Activity list:
A - Using the C forum thread below, explain in one or two sentences why the poster's function is equivalent to `void change(int (*ma)[3])`.
B - What output did the poster in the C forum thread below expect the program to print?

Page extract:
▼
2

I am learning C and I am confused why the matrix in main changes in the function change. I am assuming that the matrix was passed in the function change as ma[10][10] and that matrix m shouldn't change because I declared it in main, right? Can someone explain what is happening in this case? How do I fix it?

thx for help

void change(int ma[2][3]){
    int l, c;
    for(l=0; l<2; l++){
        for(c=0; c<3; c++){
            ma[l][c]=1;
        }
    }
}
int main()
{
    int m[2][3], l, c;
    for(l=0; l<2; l++){
        for(c=0; c<3; c++){
            m[l][c]=0;
        }
    }
    change(m);
    for(l=0; l<2; l++){
        for(c=0; c<3; c++){
            printf("%d", m[l][c]);
        }
        printf("\n");
    }
    return 0;
}

I was expecting to see this:

000
000

What i get:

111
111
RobertS supports Monica Cellio
  • 14,524
  • 7
  • 33
  • 80
Rares Mihai Iordache
  • 21
  • 3
  • 3
    Functions can't really have array parameters. If you try to make one, it's automatically replaced with a pointer; your function is equivalent to `void change(int (*ma)[3])`. – HolyBlackCat Jun 11 '20 at 08:09
  • 2
    I guess the real question is why you expect a function named `change` _not_ to change the passed array. How does that make sense? What do you want to "fix", do you want a function that doesn't change an array? What good would that do? – Lundin Jun 11 '20 at 08:47
  • 1
    dupe of [Passing an array as an argument to a function in C](https://stackoverflow.com/questions/6567742/passing-an-array-as-an-argument-to-a-function-in-c) – underscore_d Jun 11 '20 at 09:01
  • 1
    Related: [Why it is not allowed to pass arrays by value to a function in C and C++?](https://stackoverflow.com/questions/671074/why-c-or-c-does-not-allow-passing-array-by-values-to-function) – RobertS supports Monica Cellio Jun 11 '20 at 09:05

2 Answers2

3
void change(int ma[2][3]){ ...
......
int m[2][3];
change(m);

"Why does the matrix in main change?"
▲
Given entries:
▼
First-principles data

Compound, Space group, System, Functional, Remark, Result, measured
Mg9Zr3Zn2Cu22, P31m, distant dopant pair, HISS, doubtful: it includes the strain energy of another functional's geometry, defect pairing energy (negative when pairing is favourable) -0.025 eV, -
AgZn4, C2/m, "(001) surface, 5.5 Å thick", r²SCAN+SOC, -, work function φ 4.15 eV, -
Ti6CN2, P42/mnm, "(001) surface, 13.7 Å film", r²SCAN, -, average nearest-neighbour interatomic distance 2.031 Å; slab thickness between the outermost nuclei 12.05 Å; shortest interatomic distance d_min 1.905 Å, -
Zr5Sn4, P6_3/mcm, "substitutional Ti impurity at the Zr site (Ti_Zr) (7-fold site), substitution level 1/20", HSE, -, density of electronic states g(E) within roughly 0.4 eV on either side of the Fermi level 0.447 states/eV per atom, -
Sr2Au5Al5, Pmmm, "substitutional Pd impurity at the Au site (Pd_Au) (next to 6 Al), substitution level 1/10", r²SCAN, -, a-axis length 4.333 Å; unit cell dimension b 5.543 Å; length of lattice vector c 9.939 Å; average bond length at the dopant site (6 nearest neighbors) 2.673 Å; volume change per atom -0.744 %, -
Li8N2Te, I41md, "Br substituting for Te, 1 in 4", WC, "doubtful: the moment doesn't fit the electron count, so bands are partly filled on this k-mesh", total spin magnetic moment of the cell 0.878 μB; largest on-site spin moment 0.115 μB, -
R-phase BiFeO3, -, "substitutional Pd impurity at the Fe site (Pd_Fe), substitution level 1/6", PBEsol+DMFT, -, max. long-lived d moment (PM state) 4.685 μB; maximum equal-time d-shell moment 4.714 μB, -
YTeBr, Pmmn, -, r²SCAN+D3(BJ), -, enthalpy of formation -1.98 eV atom⁻¹, -
Sc2Te3, R-3c, "(10-11) surface, 8.9 Å thick", SCAN+rVV10, doubtful: it includes the strain energy of another functional's geometry, surface formation energy 0.83 J/m^2, -
BeGePAs, Cc, "substitutional C impurity at the P site (C_P), substitution level 1/8", HSE, doubtful: it includes the strain energy of another functional's geometry, substitution energy 2.93 eV, -
Sc2Hf2Zr, R-3m, "neutral antisite Zr on the Sc sublattice (Zr_Sc), 35-atom supercell", r²SCAN, -, average nearest-neighbor outward relaxation at the defect site -0.030 Å; maximum change in position of a host atom 0.036 Å, -
TaPd, P4/nmm, "(100) surface, 9.8 Å thick", GGA-PBEsol, -, work function φ 4.16 eV, -
Ta3WO6, R3, "V substituting for Ta (site 3 of 3), 1 in 12", HSEsol, "doubtful: the cells may differ in a second way, such as a distortion that only some of them made, so their differences needn't come from the stated change", density of electronic states g(E) within roughly 0.4 eV on either side of the Fermi level 0.088 states/eV per atom, -
LiMnO4, Cmcm, -, HSE, -, a-axis length 5.478 Å; unit cell dimension b 8.391 Å; length of lattice vector c 6.543 Å, "a = 5.514, b = 8.398, c = 6.359 Å (diffraction, on the paper's own axes)"
IrCoGe2, P4/mmm, "(110) surface, 8.2 Å thick", LDA, -, density of electronic states g(E) within roughly 0.2 eV on either side of the Fermi level 0.682 states/eV per atom; largest on-site spin moment 0.000 μB, -
AlB2-type ScB2, -, -, WC, -, density of electronic states g(E) within roughly 0.4 eV on either side of the Fermi level 0.293 states/eV per atom, -
Y2InSn2, P4/mbm, "neutral antisite Y on the In sublattice (Y_In), pure-element reservoirs, 30-atom supercell", GGA-PBEsol, doubtful: a reported test of magnetic order or of stability may not show what is said of it, ΔEf -1.21 eV, -
CsSrBiBr6, P312, -, optB88-vdW, -, effective mass of electrons 1.12 m0, -
UAg2Tl2Se4, C2/m, "(010) surface, 6.3 Å film", r²SCAN, doubtful, ionisation energy 5.14 eV, -
VMoC, P3m1, "substitutional Re impurity at the Mo site (Re_Mo), doped with 25% rhenium", r²SCAN, -, a-axis length 2.963 Å; length of lattice vector c 4.536 Å; average bond length at the dopant site (3 nearest neighbors) 2.091 Å; volume change per atom -1.014 %, -
MgB7, Imma, "substitutional Ba impurity at the Mg site (Ba_Mg) (12-fold site), substitution level 1/4", LDA, doubtful: it includes the strain energy of another functional's geometry, substitution energy 7.26 eV, -
HfAuAg, I4mm, "neutral Hf-site vacancy (V_Hf), 27-atom supercell", rev-vdW-DF2, -, density of electronic states g(E) within roughly 0.4 eV on either side of the Fermi level 0.419 states/eV per atom, -
GaAl2P3, P31m, "substitutional Ge impurity at the Ga site (Ge_Ga), substitution level 1/6", HSE, -, computed largest energy gap near the Fermi level 1.720 eV; computed occupied-unoccupied gap 0.000 eV, -
double perovskite Sr2YTaO6, -, "(010) surface, 5.9 Å thick", r²SCAN, -, conduction band minimum below the vacuum level 1.54 eV, -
▲
Responses to the tasks:
A - Functions in C can't really have array parameters, so any such parameter is automatically replaced with a pointer. The poster's `int ma[2][3]` therefore becomes `int (*ma)[3]`.

B - The poster expected two rows, each reading 000.